MANASSAS, Va., February 20, 2015 – The ever-popular American Festival Pops Orchestra returned to the Hylton Center last weekend to present an old-fashioned jazz and pop music Valentine for lovers and fans both old and new. The problem was that—as has so often been the case during this Second Annual Polar Vortex Winter, Mother Nature suddenly decided not to cooperate with the concert.
Suddenly and without much warning, what was supposed to be a light dusting of snow turned out to be an outright blizzard west of the Beltway. The driving snow on I-66 at times approached whiteout conditions.

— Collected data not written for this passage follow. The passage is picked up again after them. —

{"compound": "tetragonal SrPdSe", "space_group": "I41md, tetragonal", "method": "r²SCAN", "crystallographic density Dx [g/cm3]": 6.371, "avg. NN distance rNN [Å]": 2.780, "lattice constant a [Å]": 4.276, "unit-cell parameter c [Å]": 15.57, "average distance from the Se site to its 3 nearest neighbors [Å]": 2.533}
{"compound": "monoclinic calcium orthogermanate (Ca2GeO4)", "space_group": "P21/c, monoclinic", "method": "r²SCAN", "crystallographic density Dx [g/cm3]": 3.917, "avg. NN distance rNN [Å]": 1.916, "lattice constant a [Å]": 5.666, "lattice parameter b [Å]": 6.906, "unit-cell parameter c [Å]": 10.45, "angle between the a and c axes of the conventional cell [°]": 115.9, "experiment": "Ca2GeO4 (γ, olivine type, Pnma): density = 3.53 g/cm³"}
{"compound": "orthorhombic HfZr6In", "space_group": "Cmmm, orthorhombic", "system": "Cmmm configuration", "method": "r²SCAN", "crystallographic density Dx [g/cm3]": 7.633, "avg. NN distance rNN [Å]": 3.117, "lattice constant a [Å]": 6.352, "lattice parameter b [Å]": 19.01, "unit-cell parameter c [Å]": 9.089}
{"compound": "Hf4Si5Ge3", "space_group": "Cm", "method": "r²SCAN", "crystallographic density Dx [g/cm3]": 8.829, "avg. NN distance rNN [Å]": 2.597, "lattice constant a [Å]": 7.408, "lattice parameter b [Å]": 7.343, "unit-cell parameter c [Å]": 7.642, "angle between the a and c axes of the conventional cell [°]": 104.0}
{"compound": "tetragonal Mn3FeCo4", "space_group": "I4/mmm, tetragonal", "method": "GGA-PBEsol", "remark": "doubtful", "crystallographic density Dx [g/cm3]": 9.085, "avg. NN distance rNN [Å]": 2.441, "lattice constant a [Å]": 3.482, "unit-cell parameter c [Å]": 13.76, "average distance from the Mn site to its 12 nearest neighbors [Å]": 2.454}
{"compound": "AuAgSn4", "space_group": "P4/mmm", "method": "r²SCAN", "crystallographic density Dx [g/cm3]": 8.466, "avg. NN distance rNN [Å]": 2.911, "lattice constant a [Å]": 4.753, "unit-cell parameter c [Å]": 6.769, "shortest distance between gold and a neighbouring atom [Å]": 2.908}
{"compound": "cubic HfCu4Zn", "space_group": "F-43m, cubic", "system": "ε_[110] = -1.5%, uniaxial", "method": "r²SCAN", "crystallographic density Dx [g/cm3]": 10.38, "avg. NN distance rNN [Å]": 2.530, "shortest Hf–X distance (X in the first shell) [Å]": 2.814, "longest Hf bond length in the first coordination shell [Å]": 2.967, "mean strain normal to the load axis [%]": 0.436}
{"compound": "monoclinic UZr2O6", "space_group": "C2/m, monoclinic", "method": "GGA-PBEsol", "crystallographic density Dx [g/cm3]": 6.814, "avg. NN distance rNN [Å]": 2.050, "lattice constant a [Å]": 10.68, "lattice parameter b [Å]": 3.881, "unit-cell parameter c [Å]": 7.039, "angle between the a and c axes of the conventional cell [°]": 120.3}
{"compound": "rhombohedral ZrHf3Se8", "space_group": "R-3m, rhombohedral", "method": "r²SCAN+rVV10", "crystallographic density Dx [g/cm3]": 6.701, "avg. NN distance rNN [Å]": 2.669, "lattice constant a [Å]": 7.524, "unit-cell parameter c [Å]": 19.09, "average distance from the Hf site to its 6 nearest neighbors [Å]": 2.667}
{"compound": "orthorhombic CrCo5", "space_group": "Amm2, orthorhombic", "method": "GGA-PBEsol", "remark": "doubtful", "crystallographic density Dx [g/cm3]": 9.371, "avg. NN distance rNN [Å]": 2.415, "lattice constant a [Å]": 3.921, "lattice parameter b [Å]": 2.456, "unit-cell parameter c [Å]": 12.76, "shortest distance between cobalt and a neighbouring atom [Å]": 2.410}
{"compound": "trigonal ScAgSe2", "space_group": "P3m1, trigonal", "method": "HSE", "crystallographic density Dx [g/cm3]": 5.380, "avg. NN distance rNN [Å]": 2.641, "lattice constant a [Å]": 3.954, "unit-cell parameter c [Å]": 7.083, "mean radius of the first coordination shell around the selenium site [Å]": 2.719, "experiment": "ScAgSe2 (orthorhombic, AgErSe2 type, P212121): density = 5.33 g/cm³ (X-ray density)"}
{"compound": "hexagonal Sr2NiSi3", "space_group": "P-62m, hexagonal", "method": "r²SCAN", "crystallographic density Dx [g/cm3]": 3.999, "avg. NN distance rNN [Å]": 2.660, "lattice constant a [Å]": 10.94, "unit-cell parameter c [Å]": 3.826, "mean radius of the first coordination shell around the strontium site [Å]": 3.547}
{"compound": "triclinic C4H6N2Se4", "space_group": "P-1, triclinic", "system": "under 1 GPa", "method": "HSE06+D3", "crystallographic density Dx [g/cm3]": 3.205, "avg. NN distance rNN [Å]": 1.315, "mean radius of the first coordination shell around the selenium site [Å]": 1.894}
{"compound": "orthorhombic Rb2PbSe2", "space_group": "Ibam, orthorhombic", "method": "HSE", "crystallographic density Dx [g/cm3]": 4.389, "avg. NN distance rNN [Å]": 3.150, "lattice constant a [Å]": 8.138, "lattice parameter b [Å]": 13.66, "unit-cell parameter c [Å]": 7.294, "average distance from the Se site to its 2 nearest neighbors [Å]": 2.967}
{"compound": "rhombohedral CsBiS2", "space_group": "R3m, rhombohedral", "method": "GGA-PBEsol", "crystallographic density Dx [g/cm3]": 5.686, "avg. NN distance rNN [Å]": 2.983, "lattice constant a [Å]": 4.131, "unit-cell parameter c [Å]": 24.07, "average distance from the S site to its 3 nearest neighbors [Å]": 2.844}
{"compound": "LiNbRhIn", "space_group": "F-43m", "method": "HSE", "crystallographic density Dx [g/cm3]": 8.499, "avg. NN distance rNN [Å]": 2.721, "lattice constant a [Å]": 6.284, "average distance from the In site to its 8 nearest neighbors [Å]": 2.721}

Ta5Nb4Pd2 (space group C2/m, no. 12) was studied in DFT (r2SCAN), where its Vzz at the Pd nucleus equals 9.93 ×10²¹ V/m², its EFG asymmetry parameter η at the Pd site equals 0.25, its magnitude of CQ(Pd) equals 158 MHz and its highest NQR transition frequency for Pd equals 47.0 MHz.
Within r2SCAN+U shifted to the HSE06 gap, CoCrPaO6 (space group P-1, no. 2) is found to have a principal index of refraction at λ = 589 nm with vibration direction 15° from c of 2.43, a principal refractive index at 589 nm (56° from a) of 2.64 and an index of refraction at 33° to the b-axis for a wavelength of 589 nm of 2.66.
Within DFT (r2SCAN), HoNiGe3 (space group Cmmm, no. 65) is found to have an imaginary part of the interband dielectric function at 0.5 eV of 31, an imaginary part of the interband dielectric function at 0.75 eV of 27, an imaginary part of the interband dielectric function at 1 eV of 21, an imaginary part of the interband dielectric function at 1.25 eV of 26, an imaginary part of the interband dielectric function at 1.5 eV of 24 and an imaginary part of the interband dielectric function at 2 eV of 22.
CeYSeS (space group R3m, no. 160) was studied in DFT (r2SCAN), where its L* (CIELAB colour) equals 75, its redness (a*) equals -2, its CIELAB yellow-blue coordinate b* equals 23 and its C*ab equals 23.
Within r2SCAN+rVV10, MnAt2 (space group P-3m1, no. 164) is found to have an electron effective mass in the ab plane of 1.5 m_0 and a me* along c of 16 m_0.
AmSiF7 (space group P21, no. 4) was studied in r2SCAN shifted to the HSE06 gap, where its photon energy hν at the 1 per micron onset of direct absorption equals 3.71 eV, its calculated absorption onset energy minus bandgap equals 0.00 eV, its photon energy hν at the 10 per micron onset of direct absorption equals 8.52 eV, its 589 nm absorption coefficient due to k-conserving transitions equals 0.00 per μm and its ideal PCE at 0.5 μm absorber thickness (direct transitions only) equals 0.5 %.
CrNiSi (space group Pnma, no. 62) was studied in DFT (r2SCAN), where its plasma energy equals 1.88 eV, its Fermi-surface rms average of vF equals 1.92 ×10⁵ m/s, its bulk resistivity × electron mean free path equals 30.1 ×10⁻¹⁶ Ω m², its minimum plasma frequency equals 1.29 eV, its maximum plasma energy ħω_p equals 2.69 eV and its resistivity–mean free path product along the best axis equals 15.4 ×10⁻¹⁶ Ω m².
Within r2SCAN+rVV10, C15H6CuN7S (space group Pmn21, no. 31) is found to have an occupation n_1s per H atom of 0.6, a normalized first moment of the occupied H 1s projected density of states about the VBM of -7.40 eV, an occupation n_3p per S atom of 4.4 and a normalized first moment of the occupied S 3p projected density of states about the VBM of -3.30 eV.
Rb3K2ReO6 (space group C2/m, no. 12) was studied in DFT (r2SCAN), where its nearest-neighbour Re–O distance equals 1.90 Å, its nearest-neighbour K–O distance equals 2.69 Å and its nearest-neighbour Rb–O distance equals 2.72 Å.
Within DFT (r2SCAN), Zr4MnNiP2 (space group Pm, no. 6) is found to have a mean Bader charge on zirconium atoms of 1.40 e, a mean Bader charge on manganese atoms of -0.90 e, a mean Bader charge on nickel atoms of -1.30 e and a mean Bader charge on phosphorus atoms of -1.71 e.
Within r2SCAN+rVV10, inverse perovskite Ba3PbO is found to have a solar absorptance of an opaque sample of 60 %, a visible transmittance T_vis at a film thickness of 10 nm of 35 % and a mean imaginary part of the interband dielectric function from 800 to 2500 nm of 12.
Within r2SCAN+rVV10, TlNF (space group P21/c, no. 14) is found to have a Vzz at the F nucleus of 0.88 ×10²¹ V/m² and an EFG asymmetry parameter η at the F site of 0.02.
NaIrCl4 (space group C2/m, no. 12) was studied in r2SCAN+rVV10, where its distance to the convex hull equals 48 meV per atom, its cohesive energy equals 3.51 eV atom⁻¹, its calculated density equals 4.47 g/cm^3 and its formation energy with SOC equals -1.189 eV atom⁻¹.
Ca2H2(CN2) (space group P-3m1, no. 164) was studied in DFT (r2SCAN), where its occupation n_2p per C atom equals 1.9, its normalized first moment of the occupied C 2p projected density of states about the VBM equals -4.85 eV, its occupation n_2p per N atom equals 4.1, its normalized first moment of the occupied N 2p projected density of states about the VBM equals -3.19 eV, its occupation n_1s per H atom equals 1.7 and its normalized first moment of the occupied H 1s projected density of states about the VBM equals -1.57 eV.
CsYbSe2 (space group P63/mmc, no. 194) was studied in r2SCAN+rVV10, where its average Bader volume per Cs atom equals 36.6 Å^3, its average Bader volume per Yb atom equals 15.6 Å^3 and its average Bader volume per Se atom equals 36.7 Å^3.
Within r2SCAN+rVV10, C16H36Ag2N8O8 (space group P-1) is found to have an effective hole mass along a direction 12° from the a axis of 5.3 m_0 and a mh* (16° from b) of 18 m_0.
LaNi2In (space group Pmma, no. 51) was studied in DFT (r2SCAN), where its density of states at the Fermi level equals 0.51 per eV per atom.
Ti2I3Br (space group Pmn21, no. 31) was studied in r2SCAN+U+rVV10, where its cell volume per atom equals 33.0 Å3/atom.
MgS (space group R3m, no. 160) was studied in hybrid DFT (HSE06), where its calculated energy band gap equals 4.53 eV.
Within DFT (r2SCAN), Sr3Au4Al4 (space group Immm) is found to have a L* (CIELAB colour) of 76, a redness (a*) of 4, a CIELAB yellow-blue coordinate b* of 5 and a C*ab of 6.
Within DFT (r2SCAN), Zr3Ni4 (space group R-3, no. 148) is found to have a L* (CIELAB colour) of 78, a redness (a*) of -2, a CIELAB yellow-blue coordinate b* of 0.00 and a C*ab of 2.
MoPd9Ag2 (space group P4/mmm, no. 123) was studied in DFT (r2SCAN), where its Vzz at the Mo nucleus equals 1.11 ×10²¹ V/m², its EFG asymmetry parameter η at the Mo site equals 0.00, its magnitude of CQ(Mo) equals 0.590 MHz, its highest NQR transition frequency for Mo equals 0.177 MHz, its Vzz at the Ag nucleus equals 1.23 ×10²¹ V/m² and its EFG asymmetry parameter η at the Ag site equals 0.00.
Ca2Pt2Cu (space group Immm, no. 71) was studied in DFT (r2SCAN), where its calculated energy band gap equals 0.00 eV.
Rb4PtO4 (space group C2/m) was studied in DFT (r2SCAN), where its average Bader volume per Rb atom equals 25.8 Å^3, its average Bader volume per Pt atom equals 19.4 Å^3 and its average Bader volume per O atom equals 16.8 Å^3.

Orchestra founder and conductor Anthony Maiello confided a bit later to the audience that right up to the moment the concert was supposed to start, he’d been sweating it out backstage wondering if anyone would actually show up.
Astonishingly, most people did, struggling bravely against the elements, including the bitter, windy cold, to get to the Hylton Center, get warmed up a bit, and settle into their seats for the kind of old-time American pop concert families used to love what seems like generations ago. And they still do, if given a chance.
Hence, the surprisingly large audience for this concert on a night when most people generally decide to pack it in and stay home.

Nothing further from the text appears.